Donald Trump still rants against the swamp and the deep state and the coastal elites, but the rising power of fundamentalist Christians within the Republican Party has shifted the debate. The preacher state has replaced the nanny state. Instead of liberals regulating the economy, conservatives want to regulate morality. Instead of controlling business choices, they want to control personal choices: who you love, when you have children, what you read, where you pray.

“Republicans have created space for the government to become much more intrusive in people’s personal and sexual and familial lives,” says New York Times columnist Ezra Klein in a recent podcast. “You have a Republican party that is coming to a very, very different understanding of freedom, right? It’s not interested in freedom. It’s interested in using the power of the state and the power of the culture to reshape decision-making quite powerfully.”

That impulse gives Democrats a critical opening. Jason Willick of the Washington Post describes their strategy as “social libertarianism” and explains: “It reflects a Democratic effort to portray the GOP as the culture-war aggressors — the ones trying to dictate how you should live.”

Two comments by the vice-presidential candidates sum up this key conflict. One was by Republican JD Vance, who lamented that the country was run by “a bunch of childless cat ladies.” The other was by Democrat Tim Walz, who said folks in Minnesota lived by a “golden rule” that goes, “Mind your own damn business.”

The prime example of Republicans as “culture-war aggressors,” of course, is abortion, and the Supreme Court decision — boosted by three Trump appointees — to cancel a woman’s constitutional right to control her own reproductive system. A recent Washington Post/ABC poll reports that 62% of Americans oppose that opinion, and in every state where abortion rights have been put to a vote, the pro-abortion rights side has won.

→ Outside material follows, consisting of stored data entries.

Relaxed surfaces of TeSe2Zn3 (Imm2)

Miller indices refer to the conventional cell with roughly a = 4.1 Å, b = 12.3 Å, c = 5.8 Å. A slab's termination, or an adsorbate's site, needn't be the most stable one. Unless it was free, the lattice is the bulk crystal's, which may come from another functional.

A (010) slab (6 Se, 3 Te and 9 Zn atoms), relaxed in r2SCAN+rVV10 with the first 6 atoms held:
18
Lattice="4.0997 0 0 0 5.7712 0 0 0 30.6182" pbc="T T F"
Te 2.05 2.889 13.274
Zn 0 4.482 13.274
Se 0 0.019 15.346
Zn 2.05 1.389 15.425
Se 2.05 2.904 17.345
Zn 0 4.274 17.266
Te 0 5.618 6.876
Zn 2.05 1.127 7.665
Zn 0 4.306 9.147
Se 2.05 2.907 9.245
Zn 2.05 1.37 11.158
Se 0 5.758 11.165
Zn 2.05 1.596 19.407
Te 0 5.759 19.428
Se 2.05 2.909 21.492
Zn 0 4.297 21.645
Zn 2.05 0.992 22.95
Se 0 5.701 23.622

A (100) slab (10 Se, 5 Te and 15 Zn atoms), relaxed in r2SCAN+rVV10:
30
Lattice="5.7712 0 0 0 12.2871 0 0 0 22.4594" pbc="T T F"
Te 0.014 0 6.816
Se 0.051 4.069 7.035
Se 0.051 8.218 7.035
Zn 4.795 6.144 7.575
Zn 4.6 2.124 7.655
Zn 4.6 10.163 7.655
Zn 1.421 0 9.029
Zn 1.271 4.002 9.139
Zn 1.271 8.285 9.139
Se 2.778 2.055 9.209
Te 2.787 6.144 9.16
Se 2.778 10.232 9.209
Te 5.718 0 11.23
Zn 4.169 2.126 11.23
Se 5.698 4.063 11.23
Zn 4.381 6.144 11.23
Se 5.698 8.224 11.23
Zn 4.169 10.161 11.23
Se 2.778 2.055 13.25
Zn 1.271 4.002 13.32
Te 2.787 6.144 13.299
Zn 1.271 8.285 13.32
Se 2.778 10.232 13.25
Zn 1.421 0 13.43
Zn 4.6 2.124 14.804
Zn 4.6 10.163 14.804
Zn 4.795 6.144 14.884
Se 0.051 4.069 15.424
Se 0.051 8.218 15.424
Te 0.014 0 15.644

A (010) slab (6 Se, 3 Te and 9 Zn atoms), relaxed in r2SCAN+rVV10:
18
Lattice="4.0997 0 0 0 5.7712 0 0 0 30.8497" pbc="T T F"
Se 2.05 2.83 7.052
Zn 0 3.924 7.627
Zn 2.05 1.682 9.192
Te 0 0.083 9.316
Se 2.05 2.949 11.328
Zn 0 4.326 11.458
Zn 2.05 1.45 13.262
Se 0 0.078 13.361
Te 2.05 2.943 15.425
Zn 0 4.537 15.425
Se 0 0.078 17.488
Zn 2.05 1.45 17.587
Zn 0 4.326 19.392
Se 2.05 2.949 19.522
Te 0 0.083 21.534
Zn 2.05 1.682 21.658
Zn 0 3.924 23.223
Se 2.05 2.83 23.798

A (132) slab (12 Se, 6 Te and 18 Zn atoms), relaxed in r2SCAN+rVV10 with the first 12 atoms held:
36
Lattice="7.0902 0 0 -0.0217 10.0267 0 0 0 24.6821" pbc="T T F"
Zn 1.116 4.232 11.219
Te 3.555 0.021 11.312
Zn 6.03 0.89 11.323
Se 5.926 3.355 11.335
Se 1.149 6.697 11.31
Zn 3.477 7.454 11.418
Zn 7.021 7.582 13.264
Se 7.076 0.02 13.355
Te 2.37 3.371 13.356
Zn 4.844 4.24 13.367
Se 4.741 6.704 13.379
Zn 2.314 0.778 13.463
Te 5.849 3.358 6.951
Se 3.442 0.095 7.098
Se 1.086 6.804 7.131
Zn 0.932 4.498 7.731
Zn 3.138 7.842 7.708
Zn 5.569 0.943 7.761
Zn 2.335 0.893 9.114
Zn 4.752 4.031 9.237
Zn 0.123 7.56 9.235
Se 0.047 0.005 9.312
Se 2.367 3.358 9.28
Te 4.755 6.648 9.294
Zn 5.918 0.864 15.407
Se 5.949 3.341 15.363
Te 1.179 6.725 15.405
Se 3.586 10.007 15.392
Zn 3.673 7.53 15.478
Zn 1.19 4.119 15.587
Zn 2.15 1.096 16.936
Zn 4.413 4.417 16.864
Zn 6.646 7.794 17.063
Se 2.384 3.381 17.571
Se 4.602 6.696 17.562
Te 6.96 0.214 17.734

A (130) slab (20 Se, 10 Te and 30 Zn atoms), relaxed in r2SCAN+rVV10:
60
Lattice="5.7712 0 0 0 17.385 0 0 0 28.8939" pbc="T T F"
Te 0.209 0.248 8.416
Te 2.683 8.515 8.415
Zn 4.38 10.24 8.365
Zn 4.356 15.822 8.437
Zn 4.301 4.332 8.591
Se 0.183 5.855 8.626
Se 2.74 14.263 8.634
Se 2.733 2.723 8.678
Se 0.193 11.798 8.685
Zn 4.445 7.268 10.012
Zn 1.562 15.974 10.012
Zn 4.303 1.456 10.141
Zn 1.405 4.251 10.101
Zn 1.409 10.17 10.12
Zn 4.287 12.974 10.09
Se 5.767 8.702 11.53
Se 2.911 11.518 11.534
Se 5.769 2.853 11.562
Te 2.914 5.814 11.57
Te 0.01 14.545 11.563
Se 2.911 17.369 11.552
Zn 1.407 1.358 12.918
Zn 4.286 10.048 12.933
Zn 4.487 4.336 13.021
Zn 1.608 13.028 12.962
Zn 1.358 7.322 13.057
Zn 4.258 16.013 13.098
Se 2.899 8.659 14.421
Te 0.004 11.596 14.432
Se 0.015 17.378 14.435
Te 2.89 2.88 14.461
Se 0.013 5.818 14.473
Se 2.901 14.483 14.459
Zn 4.244 7.154 15.837
Zn 1.373 15.848 15.796
Zn 4.494 1.448 15.932
Zn 1.601 10.14 15.872
Zn 1.4 4.428 15.961
Zn 4.293 13.118 15.976
Te 0.028 8.663 17.323
Se 2.884 11.624 17.332
Se 0.026 14.493 17.342
Te 2.896 17.316 17.331
Se 0.025 2.958 17.36
Se 2.881 5.774 17.364
Zn 1.401 1.503 18.804
Zn 4.295 4.306 18.774
Zn 4.291 10.225 18.793
Zn 1.417 13.02 18.753
Zn 1.559 7.208 18.882
Zn 4.448 15.887 18.882
Se 3.079 2.678 20.209
Se 5.618 11.753 20.216
Se 5.626 0.214 20.26
Se 3.068 8.621 20.267
Zn 1.416 10.144 20.303
Zn 1.495 4.236 20.528
Te 5.569 5.962 20.479
Te 3.095 14.228 20.477
Zn 1.47 16.039 20.457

That’s why Democrats included so many personal testimonies by women who have suffered health complications since the ruling restricted their rights. One was Kate Cox, who had to leave Texas to obtain an abortion. “Trump didn’t care,” she said. “There’s nothing pro-family about abortion bans. There’s nothing pro-life about letting women suffer and even die.”

Reproductive choice has a larger symbolic meaning: It conveys the idea that the preacher state doesn’t respect women’s basic autonomy or identity. And support for the Democratic ticket among young women has surged by 16 points.

As Beyonce might put it, Harris and Walz are chain breakers, reclaiming the banner of freedom. And they’re waving it high.